#### EXERCISE TEXT:
BEGIN

When requests.get doesn’t work, what do you do?

If you are using the Python requests module to load web content, you may occassionally run into problem with access, where you get “Forbidden”, or “Access Denied” or “Too many requests” errors.

These are especially frustrating when you find that issuing the EXACT SAME REQUEST in a web browser results in no problem at all.

It really makes you wonder: why does my web browser work, but my requests.get or requests.post doesn’t? Especially when the requests are coming from the exact same computer?

So, it isn’t always the case, but it is often the case that the problem is something called the ‘User-Agent’.

The ‘User-Agent’ is the identifier for a particular kind of “browser-like-thing”. Each web browser, e.g. Firefox, Chrome, IE, Safari, etc. has its own particular signature that it sends along with requests in a header called the ‘User-Agent’.

And, when you send a request from the Python requests module, if you don’t set a User-Agent, then you might appear to be some kind of badly behaved bot. This often triggers code on the server that will keep you out!

There are a couple of ways to address this.

One is to set a User-Agent that describes who you are and what you are doing. It is best, in this case, to add something to your User-Agent string that differentiates your request from others, especially if you are on a shared machine such as an ACMS machine. For example:

>>> result = requests.get("http://www.reddit.com/r/ucsd.json")

>>> result = requests.get("http://www.reddit.com/r/ucsd.json", headers = {'User-agent': 'spis16t3 bot 1.0'})

END

#### PROBLEM REQUIREMENTS:
According to the article above on requests.get, what might you appear to be if you send a request from the Python requests module without setting a User-Agent? Please answer in a few words.

#### DATASET:

BEGIN

Relaxed structures: C2/c SrGa4O7(100) on I4122 CdAs2(110)

2 cells of SrGa4O7(100) on 4 of CdAs2(110), with [010] along [001]; the film is strained by +2.0% and −0.9% in the plane and −0.3% along its normal. The learned potential PET-MAD placed the film on the substrate, for up to three pairs of terminations. DFT then relaxed up to 6 Å on each side of the interface, with the rest of the substrate held and the rest of the film rigid, and the same atoms of each slab alone.

The interface (64 As, 32 Cd, 48 Ga, 84 O and 12 Sr atoms), relaxed in r2SCAN+rVV10:
240
Lattice="9.4017 0 0 0 11.3092 0 0 0 53.76" pbc="T T F"
Cd 0.021 11.258 6.623
Cd 4.722 11.258 6.623
As 0.635 4.64 7.962
As 5.336 4.64 7.962
As 4.064 6.673 7.958
As 8.765 6.673 7.958
As 1.862 1.122 8.09
As 6.563 1.122 8.09
As 2.836 10.188 8.104
As 7.537 10.188 8.104
Cd 3.63 2.998 9.137
Cd 8.331 2.998 9.137
Cd 1.07 8.304 9.145
Cd 5.77 8.304 9.145
As 1.734 4.602 10.131
As 6.435 4.602 10.131
As 2.966 6.702 10.132
As 7.666 6.702 10.132
As 0.577 1.075 10.166
As 5.278 1.075 10.166
As 4.131 10.235 10.176
As 8.832 10.235 10.176
Cd 2.35 0 11.911
Cd 7.051 0 11.911
Cd 0 5.655 11.911
Cd 4.701 5.655 11.911
As 4.113 1.071 13.666
As 8.814 1.071 13.666
As 2.938 4.583 13.666
As 7.639 4.583 13.666
As 1.763 6.726 13.666
As 6.464 6.726 13.666
As 0.588 10.238 13.666
As 5.288 10.238 13.666
Cd 1.175 2.827 14.738
Cd 5.876 2.827 14.738
Cd 3.526 8.482 14.738
Cd 8.226 8.482 14.738
As 2.938 1.071 15.809
As 7.639 1.071 15.809
As 4.113 4.583 15.809
As 8.814 4.583 15.809
As 0.588 6.726 15.809
As 5.288 6.726 15.809
As 1.763 10.238 15.809
As 6.464 10.238 15.809
Cd 0 0 17.565
Cd 4.701 0 17.565
Cd 2.35 5.655 17.565
Cd 7.051 5.655 17.565
As 1.763 1.071 19.321
As 6.464 1.071 19.321
As 0.588 4.583 19.321
As 5.288 4.583 19.321
As 4.113 6.726 19.321
As 8.814 6.726 19.321
As 2.938 10.238 19.321
As 7.639 10.238 19.321
Cd 3.526 2.827 20.392
Cd 8.226 2.827 20.392
Cd 1.175 8.482 20.392
Cd 5.876 8.482 20.392
As 0.588 1.071 21.464
As 5.288 1.071 21.464
As 1.763 4.583 21.464
As 6.464 4.583 21.464
As 2.938 6.726 21.464
As 7.639 6.726 21.464
As 4.113 10.238 21.464
As 8.814 10.238 21.464
Cd 7.068 0.027 23.229
Cd 4.701 5.576 23.197
Cd 9.376 5.61 23.21
Cd 2.329 11.288 23.252
As 7.567 4.515 24.899
As 2.89 4.609 24.9
As 6.558 6.688 24.916
As 1.745 6.776 24.873
As 8.858 1.093 24.994
As 0.516 10.216 25.005
As 5.361 10.298 25.019
As 4.016 1.047 25.05
Cd 3.625 8.476 25.908
Cd 1.341 2.7 26.073
Cd 5.715 2.836 26.128
Cd 8.054 8.624 26.209
As 5.311 6.694 26.99
As 0.487 6.818 26.971
As 7.554 1.101 27.067
As 9.008 4.568 27.124
As 4.002 4.657 27.058
As 1.787 10.242 27.106
As 3.003 1.044 27.29
As 6.342 10.284 27.267
Cd 6.751 4.557 28.686
Cd 2.376 7.197 28.744
Ga 8.384 1.619 29.411
Ga 0.778 10.291 29.396
Ga 0.549 4.465 29.465
O 3.871 2.738 29.707
O 6.959 8.06 29.698
O 3.92 8.352 29.683
O 5.24 11.236 29.705
O 6.863 2.565 29.795
O 5.166 5.516 29.822
O 2.105 5.274 29.939
Ga 5.25 1.668 30.147
Ga 5.376 7.324 30.141
O 0.344 2.766 30.195
Ga 3.726 4.426 30.248
O 0.593 8.481 30.168
Ga 3.89 10.168 30.213
O 8.767 11.277 30.229
O 8.584 5.55 30.275
Ga 8.452 7.46 30.372
O 2.183 10.721 30.4
O 5.264 1.531 32.037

END

#### OUTPUT:
Some kind of badly behaved bot.